Gold's 11 year rally is expected to continue on this year for its 12th consecutive year as well as next year. This is mostly due to loose monetary policy and central banks continuing to build their reserves.
By Jan Harvey
Thu Jan 26, 2012 10:48am EST
(Reuters) - Gold's record-breaking rally of the last decade is set to extend into this year and next as monetary policy stays loose and central banks build reserves, a Reuters poll showed on Thursday.
Silver is expected to decline for a second year running after hefty price swings spooked investors last year.
The survey of 45 analysts carried out by Reuters in January predicted an average spot gold price of $1,765 an ounce in 2012, 14 percent higher than last year's average of $1,544. This was itself 26 percent above 2010's $1,228 an ounce.
The Federal Reserve's pledge this week to keep U.S. interest rates at rock-bottom levels for a number of years and its hints of fresh monetary easing are set to fuel further gains in gold, keeping the opportunity cost of holding bullion low and the dollar in check.
"It takes out the major risk factor for most people investing in gold, which is of real interest rates going higher," said Macquarie analyst Hayden Atkins. "That would be the major tipping point for gold, and it just seems to be getting pushed out and out."
Several big banks, including UBS, Morgan Stanley and Societe Generale, forecast the average price would break above the $2,000 level, which would be well above last September's record $1,920.30. Their predictions highlight the extreme nature of a rally that started in 2001 from an average level of $270.
But signs of strength in the U.S. currency late last year have unsettled investors, while rising appetite for other assets such as stocks could make trading conditions turbulent.
"If you look at gold's performance up to mid-year 2011, it was almost a straight line higher," said Tobias Merath, an analyst at Credit Suisse. "Then we had this period of funding stress and a stronger dollar, and we saw a correction.
"Now gold is tentatively recovering. It is probably resuming its upward trend, but what we believe will happen is that the straight line we are used to will turn into a zig-zag," he added.
Central banks' commitments to low interest rates are firmly underpinning prices, as is a move in official sector activity in the gold market from selling to buying. Central banks bought more bullion last year than at any time since 1964.
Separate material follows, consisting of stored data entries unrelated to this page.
First-principles data

At the optB88-vdW//rev-vdW-DF2 level, loss of one H atom from adsorbed Si₃H₈ to the surface, forming SiH₃SiH₂SiH₂* and H*, on Si-terminated Mo₃Si(110) (remark: the same calculation in rev-vdW-DF2 missed its lab check; it probably has a faster way to split) shows a forward barrier E_a,fwd, referenced to the adsorbed reactant of 0.17 eV and an energy of the activated complex relative to the reactant in the gas phase of -1.79 eV. According to rev-vdW-DF2, splitting of HCOOH* into HCO* and OH* on the (110) face of molybdenum with preadsorbed bromine at 5.3 × 10¹⁴ cm⁻² (1.12 nm² cell) (remark: the layer rearranges into a higher form than its reference, and a lower one may exist) has a r(C···O) of the scissile bond in the transition structure of 1.87 Å, a ν_imag of the transition state (magnitude, slab frozen) of 364 cm^-1, a Bader charge on the adsorbate in the transition state (net) of -1.18 e and a ZPE difference between transition state and initial state of -0.07 eV. At the r2SCAN+rVV10 level, the etch step (*O)3Ti(OH) + HCl(g) → (*O)3TiCl + H2O(g) (HCl replacing OH; Ti in place of the reacting Si atom) on hydroxylated (101) face of α-cristobalite (SiO₂) bearing 4.9 Q³ silanols per nm² (1.63 nm² cell) (remark: this method missed its lab check on barriers; a higher saddle may lie on the way; the saddle covers only a later part of the step; the saddle covers only part of the step) shows a reverse activation energy relative to the adsorbed products of 0.25 eV. At the PBEsol on HSE06 geometries level, the As_Si–Fᵢ pair in diamond cubic Si in Fd3̄m (charge +1, spin 1/2, about Cs symmetry, nucleus: Si with 4 Si at 2.34 to 2.36 Å, 5.51 Å from the atom with the most spin, mean of 2 alike) (remark: this charge is never the stable one; probably depends on the cell's size) shows a spin density integrated over the atom's Voronoi cell of 0.011 electrons. According to PBEsol on r2SCAN+rVV10 geometries, a freestanding (001)-oriented nonpolar Pbcn HfO₂ thin film with a thickness of 6 cation layers (indexed on a 4.9 × 5.7 × 5.2 Å cell, with 2 H2O taken up on each face per 28 Å² cell) (remark: the same calculation in r2SCAN+rVV10 missed its lab check) has a surface energy per unit area (mean of both faces, relative to the crystal and free H2O at 0 K) of -0.3 J/m^2 and a mean H₂O uptake energy per molecule, relative to the adsorbate-free film (negative if downhill) of -1.732 eV. At the HSE06 on r2SCAN geometries level, an O atom (bonded to 2 In, 1 Ga and 1 Zn; 2.84 Å from the defect) at an O vacancy (charge 0; the missing O was bonded to 2 In and 1 Ga; nearest metals Ga at 1.2 Å, In at 1.8 Å, In at 2.6 Å, Ga at 3.3 Å and Zn at 3.6 Å) in low-density amorphous InGaZnO₄ (5.53 g/cm³) (remark: such values missed their lab check; a learned potential made the glass) shows a ¹⁷O quadrupolar coupling constant C_Q of 3.75 MHz. According to harmonic transition-state theory on rev-vdW-DF2, the reaction Ru(C6H6)(tmm)* → Ru(cyclo[CCHCHCHCHCH])(tmm)* + H* on Ru(0001) (tmm: trimethylenemethane) (remark: this method missed its lab check on barriers) has a log10 k_f(200 °C) in s⁻¹ of 6.6, a log10 k_f(300 °C) in s⁻¹ of 7.6, a log10 k_f(400 °C) in s⁻¹ of 8.3, a log10 of the reverse rate constant in s⁻¹ at 300 °C, per site at unit coverages of -20.9 and a log10 of the reaction probability per incident gas molecule at 300 °C of 0.0. According to LAK on r2SCAN geometries, an In atom (bonded to 6 O; 3.86 Å from the defect) at an O vacancy holding one H (charge +1; as H on metal; the missing O was bonded to 3 In; nearest metals In at 2.1 Å, In at 2.1 Å, In at 2.6 Å, In at 3.3 Å and Zn at 3.5 Å) in amorphous phase of In-Ga-Zn-O with 2:1:2 cation stoichiometry (remark: such values missed their lab check, which had only other elements; a learned potential made the glass) has a ¹¹⁵In quadrupolar coupling constant C_Q of -298 MHz. At the r2SCAN+rVV10//rev-vdW-DF2 level, Hf(NH₃)F adsorbed on HfN(100) exposing both Hf and N atoms (remark: the same calculation in rev-vdW-DF2 missed its lab check; the program warned about an electronic state) shows a ΔE_form (ref. Hf(s), HF(g), NH₃(g), H₂(g)) of -2.16 eV. At the r2SCAN+rVV10//rev-vdW-DF2 level, cyclo[CH(O)CHCHCHCHCH]* + O* → cyclo[CCHCH(O)CHCHCH]* + OH* on Ir(211) (remark: the same calculation in rev-vdW-DF2 missed its lab check) shows an activation barrier from reactants adsorbed at infinite separation of 1.56 eV. According to rev-vdW-DF2, solid Rh(C15H21Si) (C15H21Si has SMILES CC1=C(C)C(C[Si](C)(C)c2ccc[cH-]2)=C1C) (molecular crystal, space group P-1, 4 formula units per primitive cell, hypothetical packing copied from the Co analogue) (remark: this method missed its lab check on differences between like compounds; this functional's sublimation energies depend on the pseudopotentials) has an electronic sublimation energy (no vibrational corrections) of 105.9 kJ mol⁻¹, a ΔH_subl at 298 K (est., static energy less 2RT) of 101.0 kJ mol⁻¹, a cohesive energy of the crystal relative to unrelaxed molecules of 108.0 kJ mol⁻¹ and a single-molecule energy change on optimisation in vacuo from the solid-state geometry of -2.1 kJ mol⁻¹. According to rev-vdW-DF2, Br_Ni in NiAl(110) (Al/Ni-terminated, site depth 0.2 Å) (Br relaxes off the site) (remark: this method missed its lab check on pure metals) has an E_sub (Br from HBr(g) − ½ H₂(g), Ni to FM bulk Ni) of -0.63 eV and a segregation energy ΔE_seg referenced to a like site 4.2 Å beneath the surface (negative values favour this site) of -5.36 eV. At the ωB97M-V/SMD//B3LYP-D4 level, the aqueous cleavage of the Si-N bond of Si(NH2)3-NHSi(OH)3 (a cluster model of silicon nitride) by F⁻ (3 further explicit waters, etchant at 1 mol/L, associative path) (remark: this method missed its lab check) shows a relative Gibbs energy of intermediate 4 (adduct, 25 °C, separated reactants taken as zero) of 23.1 kJ mol⁻¹, a relative Gibbs energy of transition state 5 (Si–N scission, 25 °C, separated reactants = 0) of 30.9 kJ mol⁻¹ and a G_rel of the product complex (25 °C, reference: infinitely separated reactants) of -33.2 kJ mol⁻¹. At the optB86b-vdW level, a parallel bilayer of HfS2 on H-MoTe2 midway between AbA BcA and AbA CaB stacking (sites lettered from the bottom, anions in capitals, strained to a common lattice) (remark: not checked against measurements; rough, as the gap is nearly or fully closed) shows an electrostatic potential difference (vacuum above minus vacuum below) of -302.8 mV. According to RPBE, Nb_Co in hcp Co has a solute local moment of -0.6 μB and a total magnetization change on defect formation of -4.9 μB. At the B3LYP-D4/C-PCM with no outer waters level, [Co(NO₂)(H₂O)₄]+ (solvent: water) (distorted octahedral, quartet, ligand bound by 2 O; ligand, in any protonation state: nitrite) shows an interatomic distance from Co to the ligand's O donor atom of 2.174 Å, a shortest Co–OH2 bond length of 2.102 Å and a longest Co–O(aqua) distance of 2.107 Å.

DFT-PBEsol run on N2 O1 Zr2 [I4/mmm, #139] finished: calculated smallest direct gap = 1.871 eV
TASK run on Mo1 O12 W3 [I4mm, #107] finished: calculated smallest direct gap = 1.037 eV
HSE06+D3(BJ) run on Ga3 Sb1 Se6 [P21/m, #11] finished: calculated smallest direct gap = 1.531 eV
M06-2X run on O5 Sn1 W1 [C2, #5], uniaxial strain ∥ [010]: +2% finished: calculated smallest direct gap = 7.182 eV
PBEsol+U run on Sr3MgO4 [Pm-3m] finished: calculated smallest direct gap = 2.119 eV
PBE0 run on S3 Sn1 Zn1 [R-3, #148] finished: calculated smallest direct gap = 3.053 eV
DFT-PBEsol run on mercury(II) telluride [P42/mnm, #136] (remark: doubtful: the gap is so narrow that the bands may be crossed or inverted) finished: calculated smallest direct gap = 0.112 eV; vs lab value: HgTe (F-43m): band gap = 0.0 eV (300 K)
hybrid DFT (HSE06) run on Cs2 Si1 Zn1 [Cmcm, #63], -3% biaxial strain parallel to (001), zero out-of-plane strain finished: calculated smallest direct gap = 0.988 eV, hole mass (harmonic mean over directions) = 0.570 m_e, energy relative to the unstrained cell = 7.778 meV/atom, mean in-plane stress, positive in tension = -1.164 GPa
LAK run on ZnSnP14 [Pnma], -1.5% uniaxial strain along [010] finished: calculated smallest direct gap = 1.674 eV; vs lab value: unstrained ZnSnP14 (Pnma): band gap = 1.6 eV
GLLB-SC run on chalcopyrite copper aluminum selenide [I-42d, #122], (100) in-plane biaxial strain of +3% finished: calculated smallest direct gap = 2.430 eV; vs lab value: unstrained CuAlSe2 (I-42d): band gap = 2.67 eV (direct)
r²SCANh run on Ag1 Li1 S4 Sc2 [Ima2, #46], in the Sc2LiAgSe4 lattice finished: calculated smallest direct gap = 2.015 eV
r²SCAN+D3(BJ) run on Hf2 S10 Sn3 [C2/m, #12] finished: calculated smallest direct gap = 1.264 eV
DFT (r2SCAN) run on wurtzite indium monoarsenide [P63mc, #186], (10-10) in-plane biaxial strain of +0.8% (remark: doubtful: the gap is so narrow that the bands may be crossed or inverted) finished: calculated smallest direct gap = 0.024 eV; vs lab value: InAs (wurtzite, P63mc): band gap = 0.48 eV (nanostructure, 10 K, polarized photocurrent spectroscopy)
r²SCANh run on alpha-magnesium pyrovanadate, uniaxial strain ∥ [010]: -2% finished: calculated smallest direct gap = 4.551 eV, energy relative to the unstrained cell = 2.178 meV/atom, uniaxial stress, positive in tension = -2.990 GPa
hybrid DFT (HSE06) run on In3AlP2As2 [Cmm2] finished: calculated smallest direct gap = 1.436 eV
hybrid DFT (HSE06) run on AlGa3P2As2 [R3m] finished: calculated smallest direct gap = 1.983 eV
hybrid DFT (HSE06) run on Na2ZrTeO6 [R-3] finished: calculated smallest direct gap = 4.826 eV
DFT (r2SCAN) run on Li3 Nb1 O8 [I-42m, #121] finished: calculated smallest direct gap = 3.189 eV
mBJ run on NaLa2TlS4 [P2/m] finished: calculated smallest direct gap = 2.295 eV
hybrid DFT (HSE06) run on Cu2 Sn1 Te3 [Cc, #9] (remark: doubtful) finished: calculated smallest direct gap = 0.298 eV
DFT (r2SCAN) run on Cu2CdSiTe4 [Ama2], +6.75% shear strain between [100] and [010] finished: calculated smallest direct gap = 0.512 eV
HSE06+D3 run on Br1 Cl1 Ga2 O2 [Pmm2, #25] finished: calculated smallest direct gap = 4.159 eV
HSE06@PBE run on Cs3AuGe4 [Pmmn], +2.4% biaxial strain in the (001) plane finished: calculated smallest direct gap = 1.413 eV
mBEEF run on scheelite-type barium tungsten oxide finished: calculated smallest direct gap = 5.156 eV
HSE06+D3(BJ) run on Sb2Si3S9 [P63/m], -2% biaxial strain in the (0001) plane finished: calculated smallest direct gap = 2.859 eV
hybrid DFT (HSE06) run on Hf2 S7 Se1 Zr2 [Cm, #8] finished: calculated smallest direct gap = 1.134 eV
DFT (r2SCAN) run on stannic sulfide, 2D form finished: calculated smallest direct gap = 2.219 eV
RS-DDH run on Al5 Sb3 Se3 [Pmm2, #25], uniaxial ε_[010] = +2.4%, ε⊥ = 0 finished: calculated smallest direct gap = 1.486 eV
DSH run on ditantalum pentoxide [Cmmm, #65], [001]–[100] shear strain: +3.6% finished: calculated smallest direct gap = 5.228 eV; vs lab value: unstrained Ta2O5 (Amm2): band gap = 4.0 eV (powder, diffuse reflectance)
PBE0 run on Cd5HgS5Te [P3m1], at 4 GPa (remark: doubtful: the result may owe much to the strain of another method's geometry) finished: calculated smallest direct gap = 1.106 eV
hybrid DFT (HSE06) run on LiAg2SbSe4 [I-4] finished: calculated smallest direct gap = 1.175 eV
optB88-vdW run on CsGeO6Cl [P312], -1.6% uniaxial strain along [11-20] finished: calculated smallest direct gap = 2.663 eV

Simulation summary

In2AuPd8(001) slab in Immm, #71, 12.0 Å film by DFT-HSE06 -> DOS near EF (about ±0.2 eV) 0.333 states/eV per atom
SnTi4N2O(11-20) slab in P-6m2, #187, 6.1 Å film by DFT-PBEsol -> calculated VBM–CBM gap 0.00 eV
AuBa2O2Cl in R-3m, #166 by SevenNet-0 (machine-learned potential) -> Hill-averaged shear modulus GH 12.03 GPa, polycrystalline Young's modulus (Hill) 33.10 GPa, stiffness matrix element C11 75.60 GPa, stiffness matrix element C12 38.52 GPa, stiffness matrix element C13 28.73 GPa, stiffness matrix element C33 61.50 GPa
ZnAuMgBa in R3m, #160 by DFT-r2SCAN -> DOS near EF (about ±0.2 eV) 0.499 states/eV per atom, Fermi velocity averaged over the Fermi surface 6.171 10⁵ m/s
Bi2Ba4S in C2/m, #12 by DFT-HSE06 -> calculated smallest direct gap 0.815 eV, hole conductivity effective mass (directional harmonic mean) 0.282 m_e
PdRh(10-10) slab in P-3m1, #164, 9.4 Å film by DFT-r2SCAN -> surface energy per unit area 1.81 J m⁻²
Au5Ag6Cu in Immm, (001) surface, 18.1 Å film by DFT-r2SCAN -> work function φ 4.61 eV
Co3FeSi4 in R3, #146, As substituting for Si (next to 6 Co, 1 Fe and 6 Si), 1 in 16 by DFT-PBEsol -> ΔE_sub 1.34 eV
Al4V5 in I4/mmm, #139, Ti substituting for vanadium (next to 6 Al and 6 V), 1 in 15 by vdW-DF3-opt1 -> DOS near EF (about ±0.4 eV) 0.736 states/eV per atom
δ-Pd2Al3 in P-3m1, Ti substituting for Pd, 1 in 18 by PBEsol+DMFT -> largest screened d-shell local moment in the paramagnetic phase 0.500 μB, largest instantaneous d-electron local moment 1.759 μB
AlIr2NbCa(100) slab in I-4m2, #119, 4.1 Å film by SG4 -> DOS near EF (about ±0.2 eV) 0.837 states/eV per atom
K2NiF4-type dicalcium silicate, Mg substituting for Ca, 1 in 10 by DFT-r2SCAN -> ΔE_sub 1.99 eV
Be2LiNaP2 in P-3m1, #164, Al substituting for Be, 1 in 8 by DFT-HSE06 -> calculated width of the largest electronic gap close to EF 1.985 eV, calculated HOMO-LUMO energy gap ΔEHL 0.000 eV
Al3Ga3In2Sb8 in P1, #1, Sn substituting for Sb (site 6 of 8), 1 in 16 by r2SCAN+D3(BJ) (remark: doubtful: it includes the strain energy of another functional's geometry) -> ΔE_sub 0.75 eV
OsTlO3 in R-3, (11-20) surface, 5.4 Å film by DFT-PBEsol -> surface energy per unit area 0.53 J m⁻²
Mg2SrP2(11-20) slab in P-3m1, #164, 12.8 Å film by DFT-PBEsol -> electron affinity 2.72 eV
Ca2LaN2 in R-3m by DFT-PBEsol -> formation energy -1.03 eV atom⁻¹
Fe2Ni3Al3 in Amm2 by DFT-r2SCAN (remark: doubtful) -> formation energy -0.44 eV atom⁻¹
Sc4Sb3Se in Pmm2, #25 by DFT-r2SCAN -> DOS near EF (about ±0.4 eV) 0.376 states/eV per atom
SnZrS2Te2 in P3m1, #156, Sb substituting for Sn (next to 6 Te), 1 in 8 by r2SCAN+rVV10 -> ΔE_sub 0.43 eV
GaPdMg in P-62m, #189 by DFT-r2SCAN -> cell volume per atom 16.2 Å^3/atom
Hf2Ge in I4/mcm, #140, vanadium substituting for Ge, 1 in 8 by DFT-r2SCAN -> ΔE_sub 3.34 eV
ScY3C2Se2(11-20) slab in P3m1, #156, 9.1 Å film by DFT-PBEsol -> ionization potential 3.67 eV
iron vanadate-IV by PET-OMat-S (machine-learned potential) (remark: not the ground state) -> Hill-averaged shear modulus GH 55.03 GPa, polycrystalline Young's modulus (Hill) 150.5 GPa, νH 0.367, isotropic aggregate VP 7.565 km s⁻¹, S-wave velocity of the polycrystalline material 3.462 km s⁻¹, ΘD (elastic) 534.0 K
Au2YMg2 in I4/mmm, #139, Ga substituting for Au, 1 in 10 by r2SCAN+SOC (remark: doubtful: it includes the strain energy of another functional's geometry) -> ΔE_sub 0.61 eV
CuMgAs, slab model of the (11-20) surface, about 8 Å thick (on the ordered crystal's own axes) by HSEsol+SOC -> calculated smallest direct gap 0.661 eV
Rb2RuCl4Br2 in I4/mmm by DFT-HSE06 (remark: doubtful: the run may have ended in a false, metastable or unconverged electronic or spin state) -> calculated VBM–CBM gap 0.00 eV
CuV9(010) slab in Cmmm, #65, 7.9 Å film by DFT-HSE06 -> calculated VBM–CBM gap 0.00 eV
GeSSe in Pmm2, #25, 2D sheet, 2 layers by HISS (remark: doubtful) -> ionization potential 5.08 eV
Sb6S2Se3Te4 in P1, neutral Se vacancy (site 2 of 3), 30-atom cell, from the pure elements by PBEsol+D3(BJ) (remark: doubtful: it includes the strain energy of another functional's geometry) -> defect formation enthalpy ΔHf 1.64 eV
SnIrRuMg(110) slab in F-43m, #216, 6.7 Å film by DFT-r2SCAN -> calculated VBM–CBM gap 0.00 eV
zinc telluride (ZnTe) in Pmmn, #59 by DFT-HSE06 (remark: doubtful: it includes the strain energy of another functional's geometry) -> formation energy -0.52 eV atom⁻¹ [experimental value: ZnTe (F-43m): formation enthalpy -119.3 kJ/mol (298 K)]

Concerns over sovereign risk in the euro zone, which have even extended to speculation the bloc may break up, sparked heavy gold buying in Europe and elsewhere in 2011 as investors diversified out of European assets. But the support offered by the crisis has faltered in recent months.
"If you are investing in gold because you believe the gold price will go up, you will keep on putting money into it," said David Jollie, an analyst at Mitsui & Co Precious Metals.
"If you are buying it as an insurance policy for the rest of your portfolio, once you have a certain amount, do you really need to keep adding to that? I think the answer is, you don't. Things will have to keep getting worse for you to think you need more gold."
In 2013, gold is expected to extend its run higher, but the rate of appreciation will again be slower. The average forecast gold price for next year is $1,835 an ounce, just 4 percent above the forecast for this year.
Average silver prices meanwhile are seen easing to an average $33.21 an ounce this year from last year's median price level of $34.99 an ounce, little changed from current levels.
Investors remain shy of the white metal, which is used in electronics manufacturing and jewelry, after prices slumped by a third in the five sessions after they hit record highs last spring.
"Silver's violent price moves last year have undermined its investor appeal for the time being," said UBS strategist Edel Tully. "The market needs fresh catalysts to encourage more participation."
"We still do not rule out another stab at $50 an ounce. Given our expectation for gold to make new highs in the coming year, we could very well see silver enjoying some spillover benefits. But for this to happen, silver needs to rebuild its investor base," she added.
"With 50 percent of overall demand accounted for by industrial applications, this could be a drag on silver's performance."
Silver's appeal has been undermined by the decline in the photography sector, which 10 years ago accounted for around a quarter of demand.
By 2010, silver offtake by that industry had dropped 64 percent in tonnage terms. Photography company Eastman Kodak filed for bankruptcy protection earlier this month after failing to embrace digital photography.
Silver mine supply has also hit record levels in recent years.
In 2013, the analysts polled see silver prices rising to $35 an ounce, up on their expectations for this year but still well below last year's record high of $49.51 an ounce.